Excerpt to read >>

One day, in a quite moment, or between saturnic journeys, we heard a knock at the door. Our rehearsal space was in a pretty "hard to find" spot, on the mezzanine floor of a building that had a Jillian's pool hall above it, down an accidental open door-ed corridor you'd have to either be drunk to enter or unconcerned as to the danger you might find down there. No one besides us ever "meant" to walk down it. The knock rang out like a shotgun -- Who was it? Were we doomed? Had we paid the rent? (We were young and poor and notoriously irresponsible...) Was this the end of love as we had known it? We all shrank back from the sound of the knuckles rapping against the wood as if it were the sound of something that were to seal our fate were we to acquiesce to it. Our freedom, at that silent moment, was expressed in our refusal to respond with anything but our own silence.
But this was a fist aimed at breaking us apart, and it knocked again, and again. The bass player, a smiling guy for whom even going to the moon in music was a reason to smile even more at the glory of space, moved towards the door, then deftly flipped the lock and pulled the door open towards him, moving back lightly and quickly. A tall man stood there, quite crisp, a grey wool overcoat on his shokders, beige cashmere scarf across his collar, matching beige cap, matching smooth grey slacks, dark business shoes. We wondered if he was lost. Or, in fact, if we were even more lost, even though we thought we knew where we were on what we still call "planet earth."

Directions >> According to the passage about the knock at the rehearsal space door, which member of the group opened the door?

Stored data >>

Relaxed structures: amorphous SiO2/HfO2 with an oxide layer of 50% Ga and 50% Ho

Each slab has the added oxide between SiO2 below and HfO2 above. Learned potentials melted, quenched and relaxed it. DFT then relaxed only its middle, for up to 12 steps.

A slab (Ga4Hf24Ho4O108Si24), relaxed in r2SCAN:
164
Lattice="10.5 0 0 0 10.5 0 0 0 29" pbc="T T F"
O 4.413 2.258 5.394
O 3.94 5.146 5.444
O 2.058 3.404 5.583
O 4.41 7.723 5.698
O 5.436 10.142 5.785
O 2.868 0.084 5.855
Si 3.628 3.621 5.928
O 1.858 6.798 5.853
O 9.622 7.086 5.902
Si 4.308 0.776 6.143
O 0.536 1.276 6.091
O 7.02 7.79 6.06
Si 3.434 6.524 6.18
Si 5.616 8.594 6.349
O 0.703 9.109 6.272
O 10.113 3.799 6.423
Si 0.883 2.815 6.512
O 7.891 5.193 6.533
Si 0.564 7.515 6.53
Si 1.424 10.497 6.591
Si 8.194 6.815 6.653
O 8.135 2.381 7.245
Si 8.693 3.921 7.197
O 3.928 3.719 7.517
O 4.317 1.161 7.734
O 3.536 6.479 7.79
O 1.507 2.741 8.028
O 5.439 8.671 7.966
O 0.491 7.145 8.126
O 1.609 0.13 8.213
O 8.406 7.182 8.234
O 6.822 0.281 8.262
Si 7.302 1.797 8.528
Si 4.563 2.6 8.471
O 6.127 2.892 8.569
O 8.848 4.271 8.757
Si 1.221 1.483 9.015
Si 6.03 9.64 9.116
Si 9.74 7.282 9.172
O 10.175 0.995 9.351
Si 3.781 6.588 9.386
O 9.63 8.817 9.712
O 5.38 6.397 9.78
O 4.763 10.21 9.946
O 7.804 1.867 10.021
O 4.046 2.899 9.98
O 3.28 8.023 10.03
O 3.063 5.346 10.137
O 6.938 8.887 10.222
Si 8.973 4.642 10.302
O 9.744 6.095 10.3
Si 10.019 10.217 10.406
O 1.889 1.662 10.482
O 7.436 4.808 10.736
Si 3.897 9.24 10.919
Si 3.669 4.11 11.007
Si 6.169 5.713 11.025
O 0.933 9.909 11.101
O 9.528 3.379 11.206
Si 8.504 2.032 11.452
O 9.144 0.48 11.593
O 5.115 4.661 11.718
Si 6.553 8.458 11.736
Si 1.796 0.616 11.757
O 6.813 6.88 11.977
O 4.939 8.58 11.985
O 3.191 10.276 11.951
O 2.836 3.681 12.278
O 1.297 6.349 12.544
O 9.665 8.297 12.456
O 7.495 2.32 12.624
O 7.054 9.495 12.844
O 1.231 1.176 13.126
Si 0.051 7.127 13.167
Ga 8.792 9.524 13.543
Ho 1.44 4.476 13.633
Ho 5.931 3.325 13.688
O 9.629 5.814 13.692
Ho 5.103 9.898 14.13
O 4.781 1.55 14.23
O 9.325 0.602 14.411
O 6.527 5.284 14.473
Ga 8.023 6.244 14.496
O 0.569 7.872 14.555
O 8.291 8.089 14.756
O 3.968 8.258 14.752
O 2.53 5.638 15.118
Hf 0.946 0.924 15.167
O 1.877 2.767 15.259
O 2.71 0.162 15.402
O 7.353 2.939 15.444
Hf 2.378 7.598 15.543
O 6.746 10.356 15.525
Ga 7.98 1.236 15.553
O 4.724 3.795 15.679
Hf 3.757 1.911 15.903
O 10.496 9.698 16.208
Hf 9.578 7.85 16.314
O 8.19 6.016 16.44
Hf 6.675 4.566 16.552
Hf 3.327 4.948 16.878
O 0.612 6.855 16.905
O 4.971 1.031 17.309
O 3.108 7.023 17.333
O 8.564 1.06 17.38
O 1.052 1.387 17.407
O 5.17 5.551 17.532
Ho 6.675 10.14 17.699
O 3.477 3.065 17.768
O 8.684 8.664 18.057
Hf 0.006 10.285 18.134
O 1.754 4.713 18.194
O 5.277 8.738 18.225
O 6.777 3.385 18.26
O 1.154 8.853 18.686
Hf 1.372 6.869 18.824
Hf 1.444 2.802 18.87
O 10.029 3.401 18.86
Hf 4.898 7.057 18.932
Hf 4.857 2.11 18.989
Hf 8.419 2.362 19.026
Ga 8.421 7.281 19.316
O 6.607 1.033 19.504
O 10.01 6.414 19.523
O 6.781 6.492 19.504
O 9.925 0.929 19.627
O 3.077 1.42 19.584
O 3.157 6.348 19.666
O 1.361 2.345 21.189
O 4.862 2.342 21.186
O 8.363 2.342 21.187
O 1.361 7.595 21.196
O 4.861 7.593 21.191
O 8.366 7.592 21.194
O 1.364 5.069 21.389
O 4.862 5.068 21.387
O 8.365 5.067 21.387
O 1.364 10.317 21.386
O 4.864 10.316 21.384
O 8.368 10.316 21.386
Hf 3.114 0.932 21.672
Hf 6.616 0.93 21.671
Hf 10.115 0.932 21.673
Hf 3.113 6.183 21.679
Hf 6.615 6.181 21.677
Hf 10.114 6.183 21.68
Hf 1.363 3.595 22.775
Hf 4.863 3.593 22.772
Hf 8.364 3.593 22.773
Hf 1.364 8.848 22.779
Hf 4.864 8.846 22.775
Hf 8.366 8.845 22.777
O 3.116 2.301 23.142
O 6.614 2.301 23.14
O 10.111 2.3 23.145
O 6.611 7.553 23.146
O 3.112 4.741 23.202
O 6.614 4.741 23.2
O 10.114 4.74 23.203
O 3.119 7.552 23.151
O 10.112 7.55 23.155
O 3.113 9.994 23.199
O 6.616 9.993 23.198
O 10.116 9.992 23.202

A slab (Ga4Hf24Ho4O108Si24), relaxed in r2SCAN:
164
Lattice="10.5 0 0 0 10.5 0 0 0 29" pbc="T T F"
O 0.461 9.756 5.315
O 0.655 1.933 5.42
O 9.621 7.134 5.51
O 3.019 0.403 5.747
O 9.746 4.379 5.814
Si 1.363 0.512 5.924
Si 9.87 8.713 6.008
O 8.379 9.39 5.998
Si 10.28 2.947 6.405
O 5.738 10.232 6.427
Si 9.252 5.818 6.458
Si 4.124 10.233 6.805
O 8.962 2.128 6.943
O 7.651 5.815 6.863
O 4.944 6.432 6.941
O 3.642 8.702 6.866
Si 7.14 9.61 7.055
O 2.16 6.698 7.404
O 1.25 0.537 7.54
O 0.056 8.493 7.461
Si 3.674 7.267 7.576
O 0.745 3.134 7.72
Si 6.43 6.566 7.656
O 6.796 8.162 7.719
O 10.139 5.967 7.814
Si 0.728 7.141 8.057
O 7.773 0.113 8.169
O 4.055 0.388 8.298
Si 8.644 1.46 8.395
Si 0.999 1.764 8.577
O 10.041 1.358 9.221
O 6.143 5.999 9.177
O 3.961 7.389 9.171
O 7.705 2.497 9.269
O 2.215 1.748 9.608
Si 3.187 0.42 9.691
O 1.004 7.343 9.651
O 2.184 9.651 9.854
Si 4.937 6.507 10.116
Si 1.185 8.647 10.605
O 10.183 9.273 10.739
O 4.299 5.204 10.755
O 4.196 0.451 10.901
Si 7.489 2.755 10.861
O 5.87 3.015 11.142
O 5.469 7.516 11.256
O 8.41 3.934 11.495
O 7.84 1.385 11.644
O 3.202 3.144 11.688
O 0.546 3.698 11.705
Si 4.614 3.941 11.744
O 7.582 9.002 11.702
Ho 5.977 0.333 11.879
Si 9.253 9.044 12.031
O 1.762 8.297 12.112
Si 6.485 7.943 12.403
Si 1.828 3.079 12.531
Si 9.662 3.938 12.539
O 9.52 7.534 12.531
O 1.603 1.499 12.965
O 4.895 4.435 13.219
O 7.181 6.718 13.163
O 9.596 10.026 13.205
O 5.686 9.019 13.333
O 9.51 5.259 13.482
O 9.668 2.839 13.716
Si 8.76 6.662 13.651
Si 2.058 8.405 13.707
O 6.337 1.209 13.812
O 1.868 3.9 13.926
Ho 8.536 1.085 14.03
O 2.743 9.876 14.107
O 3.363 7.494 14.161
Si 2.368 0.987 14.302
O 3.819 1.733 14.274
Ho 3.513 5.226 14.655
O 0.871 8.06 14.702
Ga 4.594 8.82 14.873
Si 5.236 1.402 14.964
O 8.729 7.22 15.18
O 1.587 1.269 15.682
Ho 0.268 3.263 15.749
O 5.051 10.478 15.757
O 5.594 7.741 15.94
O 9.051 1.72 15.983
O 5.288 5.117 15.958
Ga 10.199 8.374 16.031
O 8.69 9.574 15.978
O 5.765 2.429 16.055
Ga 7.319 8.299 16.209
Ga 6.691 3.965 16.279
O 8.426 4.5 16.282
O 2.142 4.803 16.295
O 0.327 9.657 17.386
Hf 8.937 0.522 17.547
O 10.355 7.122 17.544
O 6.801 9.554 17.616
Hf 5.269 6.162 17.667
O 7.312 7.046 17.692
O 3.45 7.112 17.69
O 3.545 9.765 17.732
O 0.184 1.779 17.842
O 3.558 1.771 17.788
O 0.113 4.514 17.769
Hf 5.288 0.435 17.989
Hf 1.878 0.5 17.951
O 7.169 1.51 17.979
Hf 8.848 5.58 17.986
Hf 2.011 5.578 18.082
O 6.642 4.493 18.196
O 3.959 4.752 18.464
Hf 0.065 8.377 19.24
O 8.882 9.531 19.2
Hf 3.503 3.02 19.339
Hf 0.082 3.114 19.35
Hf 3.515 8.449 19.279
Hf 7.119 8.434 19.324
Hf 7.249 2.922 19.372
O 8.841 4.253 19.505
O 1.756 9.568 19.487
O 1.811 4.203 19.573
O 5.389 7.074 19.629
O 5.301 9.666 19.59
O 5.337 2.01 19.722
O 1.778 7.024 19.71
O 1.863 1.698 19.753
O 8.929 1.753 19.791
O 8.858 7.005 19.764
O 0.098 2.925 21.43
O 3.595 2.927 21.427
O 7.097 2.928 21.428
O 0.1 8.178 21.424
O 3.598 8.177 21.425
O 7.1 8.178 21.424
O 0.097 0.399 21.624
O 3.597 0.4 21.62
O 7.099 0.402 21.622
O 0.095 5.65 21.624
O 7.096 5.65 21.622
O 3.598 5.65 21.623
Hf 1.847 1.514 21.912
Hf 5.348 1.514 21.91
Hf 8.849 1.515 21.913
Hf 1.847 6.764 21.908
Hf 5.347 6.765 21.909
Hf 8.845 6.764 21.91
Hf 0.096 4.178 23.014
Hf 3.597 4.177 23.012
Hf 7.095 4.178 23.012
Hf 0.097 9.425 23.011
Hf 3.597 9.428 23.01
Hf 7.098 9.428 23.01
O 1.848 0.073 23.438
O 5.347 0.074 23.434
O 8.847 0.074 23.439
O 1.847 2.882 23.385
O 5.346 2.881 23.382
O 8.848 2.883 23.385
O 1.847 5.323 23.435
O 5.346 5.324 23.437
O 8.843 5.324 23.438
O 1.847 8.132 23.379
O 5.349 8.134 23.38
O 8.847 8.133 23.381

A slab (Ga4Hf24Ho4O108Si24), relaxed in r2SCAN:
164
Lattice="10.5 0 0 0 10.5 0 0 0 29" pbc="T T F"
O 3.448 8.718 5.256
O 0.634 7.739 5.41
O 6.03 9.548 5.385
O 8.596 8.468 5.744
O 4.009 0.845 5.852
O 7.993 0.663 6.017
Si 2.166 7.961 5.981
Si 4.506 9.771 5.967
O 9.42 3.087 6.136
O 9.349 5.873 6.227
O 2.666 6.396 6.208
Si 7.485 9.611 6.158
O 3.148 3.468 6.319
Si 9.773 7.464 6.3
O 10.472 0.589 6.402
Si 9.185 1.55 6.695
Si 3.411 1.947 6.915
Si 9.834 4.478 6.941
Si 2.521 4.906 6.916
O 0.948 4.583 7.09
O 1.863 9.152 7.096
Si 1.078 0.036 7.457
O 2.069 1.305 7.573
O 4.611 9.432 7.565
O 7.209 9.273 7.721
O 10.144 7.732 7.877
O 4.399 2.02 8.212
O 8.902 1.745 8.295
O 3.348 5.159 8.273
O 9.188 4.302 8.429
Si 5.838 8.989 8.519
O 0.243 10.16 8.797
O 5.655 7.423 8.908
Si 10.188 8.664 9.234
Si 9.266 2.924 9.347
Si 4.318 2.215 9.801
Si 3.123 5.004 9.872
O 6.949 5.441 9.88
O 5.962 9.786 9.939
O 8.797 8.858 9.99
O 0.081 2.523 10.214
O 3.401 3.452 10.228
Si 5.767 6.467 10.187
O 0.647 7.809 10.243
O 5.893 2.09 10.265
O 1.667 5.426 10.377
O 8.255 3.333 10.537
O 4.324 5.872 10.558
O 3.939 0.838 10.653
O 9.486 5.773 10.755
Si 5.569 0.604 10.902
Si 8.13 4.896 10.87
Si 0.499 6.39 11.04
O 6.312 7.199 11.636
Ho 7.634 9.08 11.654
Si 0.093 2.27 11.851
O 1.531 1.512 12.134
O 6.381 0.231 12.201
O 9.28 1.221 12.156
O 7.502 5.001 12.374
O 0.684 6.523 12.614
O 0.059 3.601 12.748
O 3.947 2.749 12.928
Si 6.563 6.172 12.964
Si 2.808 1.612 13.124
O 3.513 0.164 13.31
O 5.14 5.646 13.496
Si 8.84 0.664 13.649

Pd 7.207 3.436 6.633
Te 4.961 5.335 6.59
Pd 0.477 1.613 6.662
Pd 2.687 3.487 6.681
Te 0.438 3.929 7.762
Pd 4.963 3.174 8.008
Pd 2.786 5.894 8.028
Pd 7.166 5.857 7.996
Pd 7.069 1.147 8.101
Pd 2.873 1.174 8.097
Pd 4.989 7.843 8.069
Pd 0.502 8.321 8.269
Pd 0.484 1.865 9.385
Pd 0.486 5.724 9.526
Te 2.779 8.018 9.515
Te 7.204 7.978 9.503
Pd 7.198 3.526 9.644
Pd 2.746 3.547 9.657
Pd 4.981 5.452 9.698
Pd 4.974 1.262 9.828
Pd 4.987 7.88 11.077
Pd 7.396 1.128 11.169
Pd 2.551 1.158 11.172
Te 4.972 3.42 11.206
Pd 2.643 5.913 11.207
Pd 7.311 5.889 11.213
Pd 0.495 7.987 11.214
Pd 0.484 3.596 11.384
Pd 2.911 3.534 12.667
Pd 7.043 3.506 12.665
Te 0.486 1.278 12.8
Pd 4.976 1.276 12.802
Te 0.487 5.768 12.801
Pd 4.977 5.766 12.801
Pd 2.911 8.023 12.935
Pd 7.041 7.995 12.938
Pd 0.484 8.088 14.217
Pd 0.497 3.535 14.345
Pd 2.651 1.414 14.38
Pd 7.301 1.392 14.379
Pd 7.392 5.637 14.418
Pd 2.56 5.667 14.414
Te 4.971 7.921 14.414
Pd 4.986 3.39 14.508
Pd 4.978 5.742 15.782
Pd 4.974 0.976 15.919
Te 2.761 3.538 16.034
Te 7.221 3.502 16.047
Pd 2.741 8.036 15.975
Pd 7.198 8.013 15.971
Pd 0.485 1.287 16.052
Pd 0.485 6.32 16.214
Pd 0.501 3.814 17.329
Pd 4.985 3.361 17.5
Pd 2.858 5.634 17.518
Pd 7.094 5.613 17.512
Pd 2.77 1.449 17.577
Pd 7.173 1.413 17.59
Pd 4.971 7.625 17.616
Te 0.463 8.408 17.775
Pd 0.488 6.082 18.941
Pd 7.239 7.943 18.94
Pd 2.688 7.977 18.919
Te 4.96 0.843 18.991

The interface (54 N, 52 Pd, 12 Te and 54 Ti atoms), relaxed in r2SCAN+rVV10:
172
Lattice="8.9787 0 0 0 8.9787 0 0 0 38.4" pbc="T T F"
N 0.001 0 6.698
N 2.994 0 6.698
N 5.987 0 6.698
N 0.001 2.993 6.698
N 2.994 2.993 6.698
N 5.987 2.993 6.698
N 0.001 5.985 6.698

Written reply >> The bass player.